DIRECTIONS: Transcribe all of the data exactly, leaving nothing out.

DATASET CONTENT:

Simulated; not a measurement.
{"formula": "Sr3Ca12La", "space_group": "P4/mmm", "property": "Bader charges", "method": {"name": "r²SCAN, with Bader's analysis of the density", "program": "our DFT code", "known_error": "In our tests on over 100 crystals, our DFT code's and VASP's mean charges of an element differed by 0.01 e in the median, and by about 0.3 e at most, in perchlorates, where our DFT code's match a calculation with all the electrons."}, "notes": ["Sites are numbered by element in the order of the structure's list, and are given only where an element's atoms differ by 0.05 e or more.", "A Bader charge is not an oxidation state: in a salt it's usually smaller, and in an alloy it also counts how the atoms share the space.", "Our own script averages the atoms' charges, and gives any maximum of the density on a bond between two like atoms of a non-metal or metalloid to those atoms.", "Electrons between the atoms, as in an electride, count as an atom's unless the density has a maximum there.", "The remaining notes are on the crystal's structure and ground state.", "r²SCAN can give a metal moments that are too large, or that the real one lacks, and can choose the wrong order."], "structure": {"cell": {"a": 5.696, "c": 22.451}, "sites": [["Sr", "1a", 0, 0, 0], ["Sr", "2g", 0, 0, 0.2561], ["Ca", "1c", 0.5, 0.5, 0], ["Ca", "1d", 0.5, 0.5, 0.5], ["Ca", "2h", 0.5, 0.5, 0.2541], ["Ca", "4i", 0, 0.5, 0.1278], ["Ca", "4i", 0, 0.5, 0.3823], ["La", "1b", 0, 0, 0.5]], "relaxed_in": "r²SCAN", "starting_structure": "a calculated one from the Alexandria database"}, "values": {"mean_charges_e": {"Sr": 0.85, "Ca": 0.01, "La": -2.73}, "charges_of_unlike_sites_e": {"Ca1": 0.02, "Ca2": 0.85, "Ca3": -0.47, "Ca4": -0.46, "Ca5": 0.52}, "mean_basin_volumes_Å3": {"Sr": 33.0, "Ca": 44.3, "La": 97.7}}, "ground_state": {"method": "r²SCAN", "program": "our DFT code", "energy_above_hull_meV_per_atom": 26, "magnetic_order": "antiferromagnetic"}, "run_times": {"this_property": ["Our DFT code, r²SCAN single point with Bader charges (32 atoms, 144 k-points, spin-polarised): 15 min on 32 vCPUs (AMD EPYC)."]}}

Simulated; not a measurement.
{"formula": "ScSnTe", "space_group": "P4/nmm", "property": "orbital make-up of the electronic states", "method": {"name": "r²SCAN+rVV10, with Löwdin's projections of the states", "program": "our DFT code", "known_error": "In our tests on 61 crystals, our DFT code and VASP agreed within 0.05 eV on a centre and 1 point on a share nine times in ten, but another choice of orbitals often changes a share by 10 to 60% of itself, and typically moves a centre by 0.1 eV, or by 0.3 for an early metal's d and 0.7 for a metal's p."}, "notes": ["Our DFT code projects the states on free atoms' orbitals, made orthogonal by Löwdin's method, and our own script averages over energy, so counts and shares are approximate.", "A shell's centre is the mean energy of the middle 80% of its filled states, over all its element's atoms, and its marks are the means around their 10% and 90% points. Its count includes its share of the bonds, so a formally empty shell has one too.", "Energies are from the Fermi level, and states are counted down to −17 eV. A shell may have gaps between its marks, so its centre is a mean and needn't be a level. Weight in a distant band can pull a mark far out, and the centre too.", "Densities of states are of both spins, and are converged to about 5%, except beside narrow peaks and in dips. Those at the Fermi level are averaged over about 0.1 eV, so beside a steep edge they take in its tail.", "The rest of the states lies in shells that aren't named, such as most elements' outer s, or in no orbital, as between the atoms. Most metals' empty p shells aren't projected on, so their neighbours' counts and shares take in part of that weight.", "The d shell of Sc is wide enough to take in part of the neighbours' states, so its weight in the filled states and at the Fermi level can be too high.", "These states are calculated without spin–orbit coupling, which would split Sn 5p and Te 5p."], "values": {"filled_shells": {"Sc 3d": {"electrons_per_atom": 1.8, "centre_eV": -1.94, "lower_mark_eV": null, "upper_mark_eV": -0.3}, "Sn 5s": {"electrons_per_atom": 1.4, "centre_eV": -7.3, "lower_mark_eV": -10.2, "upper_mark_eV": -2.6}, "Sn 5p": {"electrons_per_atom": 2.8, "centre_eV": null, "lower_mark_eV": null, "upper_mark_eV": -0.5}, "Te 5s": {"electrons_per_atom": 1.8, "centre_eV": -11.25, "lower_mark_eV": -12.1, "upper_mark_eV": -9.1}, "Te 5p": {"electrons_per_atom": 4.5, "centre_eV": -2.88, "lower_mark_eV": -4.7, "upper_mark_eV": -1.0}}, "states_at_the_fermi_level_per_eV_per_atom": 0.47, "mean_states_per_eV_per_atom_in_ranges_from_the_fermi_level": {"−1.5 to 0 eV": 0.56, "−0.3 to 0 eV": 0.5, "0 to 0.3 eV": 0.45, "0 to 1.5 eV": 0.27}, "shares_at_the_fermi_level_percent": {"Sc 3d": 41, "Sn 5p": 32, "Te 5p": 19, "Sn 5s": 3, "the rest": 4}, "states_at_the_fermi_level_per_eV_per_atom_of_its_element": {"Sc 3d": 0.58, "Sn 5s": 0.046, "Sn 5p": 0.46, "Te 5s": 0.005, "Te 5p": 0.27}}, "structure": {"origin_choice": 2, "cell": {"a": 4.076, "c": 8.995}, "sites": [["Sc", "2c", 0.25, 0.25, 0.2788], ["Sn", "2a", 0.75, 0.25, 0], ["Te", "2c", 0.25, 0.25, 0.6234]], "relaxed_in": "r²SCAN+rVV10", "starting_structure": "a calculated one from the Alexandria database"}, "ground_state": {"method": "r²SCAN+rVV10", "program": "our DFT code", "energy_above_hull_meV_per_atom": 83, "magnetic_order": "none"}, "notes_on_the_results": {"notes": ["Part of Sn 5p lies far down, among the s bands, which pull its lower mark down to −8.1 eV, and can pull its centre too, which comes out at −2.99 eV, so neither is given as a value.", "Part of Sc 3d lies far down, among the s bands, which pull its lower mark down to −6.5 eV, so that isn't given as a value.", "Within 1.5 eV of the Fermi level the density of states, per eV and atom and averaged over about 0.1 eV, is highest (0.89) at −0.70 eV. It stays above half of that from −1.08 to +0.23 eV. Within 1.5 eV of the Fermi level it is lowest (0.16) at +0.65 eV."]}, "run_times": {"this_property": ["Our DFT code, r²SCAN+rVV10 single point with density of states (6 atoms, 324 k-points, 2,048-point k-mesh for the density of states): 13 s on 16 vCPUs (AMD EPYC)."]}}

FINISHED TASK:
Simulated; not a measurement.
{"formula": "Sr3Ca12La", "space_group": "P4/mmm", "property": "Bader charges", "method": {"name": "r²SCAN, with Bader's analysis of the density", "program": "our DFT code", "known_error": "In our tests on over 100 crystals, our DFT code's and VASP's mean charges of an element differed by 0.01 e in the median, and by about 0.3 e at most, in perchlorates, where our DFT code's match a calculation with all the electrons."}, "notes": ["Sites are numbered by element in the order of the structure's list, and are given only where an element's atoms differ by 0.05 e or more.", "A Bader charge is not an oxidation state: in a salt it's usually smaller, and in an alloy it also counts how the atoms share the space.", "Our own script averages the atoms' charges, and gives any maximum of the density on a bond between two like atoms of a non-metal or metalloid to those atoms.", "Electrons between the atoms, as in an electride, count as an atom's unless the density has a maximum there.", "The remaining notes are on the crystal's structure and ground state.", "r²SCAN can give a metal moments that are too large, or that the real one lacks, and can choose the wrong order."], "structure": {"cell": {"a": 5.696, "c": 22.451}, "sites": [["Sr", "1a", 0, 0, 0], ["Sr", "2g", 0, 0, 0.2561], ["Ca", "1c", 0.5, 0.5, 0], ["Ca", "1d", 0.5, 0.5, 0.5], ["Ca", "2h", 0.5, 0.5, 0.2541], ["Ca", "4i", 0, 0.5, 0.1278], ["Ca", "4i", 0, 0.5, 0.3823], ["La", "1b", 0, 0, 0.5]], "relaxed_in": "r²SCAN", "starting_structure": "a calculated one from the Alexandria database"}, "values": {"mean_charges_e": {"Sr": 0.85, "Ca": 0.01, "La": -2.73}, "charges_of_unlike_sites_e": {"Ca1": 0.02, "Ca2": 0.85, "Ca3": -0.47, "Ca4": -0.46, "Ca5": 0.52}, "mean_basin_volumes_Å3": {"Sr": 33.0, "Ca": 44.3, "La": 97.7}}, "ground_state": {"method": "r²SCAN", "program": "our DFT code", "energy_above_hull_meV_per_atom": 26, "magnetic_order": "antiferromagnetic"}, "run_times": {"this_property": ["Our DFT code, r²SCAN single point with Bader charges (32 atoms, 144 k-points, spin-polarised): 15 min on 32 vCPUs (AMD EPYC)."]}}

Simulated; not a measurement.
{"formula": "ScSnTe", "space_group": "P4/nmm", "property": "orbital make-up of the electronic states", "method": {"name": "r²SCAN+rVV10, with Löwdin's projections of the states", "program": "our DFT code", "known_error": "In our tests on 61 crystals, our DFT code and VASP agreed within 0.05 eV on a centre and 1 point on a share nine times in ten, but another choice of orbitals often changes a share by 10 to 60% of itself, and typically moves a centre by 0.1 eV, or by 0.3 for an early metal's d and 0.7 for a metal's p."}, "notes": ["Our DFT code projects the states on free atoms' orbitals, made orthogonal by Löwdin's method, and our own script averages over energy, so counts and shares are approximate.", "A shell's centre is the mean energy of the middle 80% of its filled states, over all its element's atoms, and its marks are the means around their 10% and 90% points. Its count includes its share of the bonds, so a formally empty shell has one too.", "Energies are from the Fermi level, and states are counted down to −17 eV. A shell may have gaps between its marks, so its centre is a mean and needn't be a level. Weight in a distant band can pull a mark far out, and the centre too.", "Densities of states are of both spins, and are converged to about 5%, except beside narrow peaks and in dips. Those at the Fermi level are averaged over about 0.1 eV, so beside a steep edge they take in its tail.", "The rest of the states lies in shells that aren't named, such as most elements' outer s, or in no orbital, as between the atoms. Most metals' empty p shells aren't projected on, so their neighbours' counts and shares take in part of that weight.", "The d shell of Sc is wide enough to take in part of the neighbours' states, so its weight in the filled states and at the Fermi level can be too high.", "These states are calculated without spin–orbit coupling, which would split Sn 5p and Te 5p."], "values": {"filled_shells": {"Sc 3d": {"electrons_per_atom": 1.8, "centre_eV": -1.94, "lower_mark_eV": null, "upper_mark_eV": -0.3}, "Sn 5s": {"electrons_per_atom": 1.4, "centre_eV": -7.3, "lower_mark_eV": -10.2, "upper_mark_eV": -2.6}, "Sn 5p": {"electrons_per_atom": 2.8, "centre_eV": null, "lower_mark_eV": null, "upper_mark_eV": -0.5}, "Te 5s": {"electrons_per_atom": 1.8, "centre_eV": -11.25, "lower_mark_eV": -12.1, "upper_mark_eV": -9.1}, "Te 5p": {"electrons_per_atom": 4.5, "centre_eV": -2.88, "lower_mark_eV": -4.7, "upper_mark_eV": -1.0}}, "states_at_the_fermi_level_per_eV_per_atom": 0.47, "mean_states_per_eV_per_atom_in_ranges_from_the_fermi_level": {"−1.5 to 0 eV": 0.56, "−0.3 to 0 eV": 0.5, "0 to 0.3 eV": 0.45, "0 to 1.5 eV": 0.27}, "shares_at_the_fermi_level_percent": {"Sc 3d": 41, "Sn 5p": 32, "Te 5p": 19, "Sn 5s": 3, "the rest": 4}, "states_at_the_fermi_level_per_eV_per_atom_of_its_element": {"Sc 3d": 0.58, "Sn 5s": 0.046, "Sn 5p": 0.46, "Te 5s": 0.005, "Te 5p": 0.27}}, "structure": {"origin_choice": 2, "cell": {"a": 4.076, "c": 8.995}, "sites": [["Sc", "2c", 0.25, 0.25, 0.2788], ["Sn", "2a", 0.75, 0.25, 0], ["Te", "2c", 0.25, 0.25, 0.6234]], "relaxed_in": "r²SCAN+rVV10", "starting_structure": "a calculated one from the Alexandria database"}, "ground_state": {"method": "r²SCAN+rVV10", "program": "our DFT code", "energy_above_hull_meV_per_atom": 83, "magnetic_order": "none"}, "notes_on_the_results": {"notes": ["Part of Sn 5p lies far down, among the s bands, which pull its lower mark down to −8.1 eV, and can pull its centre too, which comes out at −2.99 eV, so neither is given as a value.", "Part of Sc 3d lies far down, among the s bands, which pull its lower mark down to −6.5 eV, so that isn't given as a value.", "Within 1.5 eV of the Fermi level the density of states, per eV and atom and averaged over about 0.1 eV, is highest (0.89) at −0.70 eV. It stays above half of that from −1.08 to +0.23 eV. Within 1.5 eV of the Fermi level it is lowest (0.16) at +0.65 eV."]}, "run_times": {"this_property": ["Our DFT code, r²SCAN+rVV10 single point with density of states (6 atoms, 324 k-points, 2,048-point k-mesh for the density of states): 13 s on 16 vCPUs (AMD EPYC)."]}}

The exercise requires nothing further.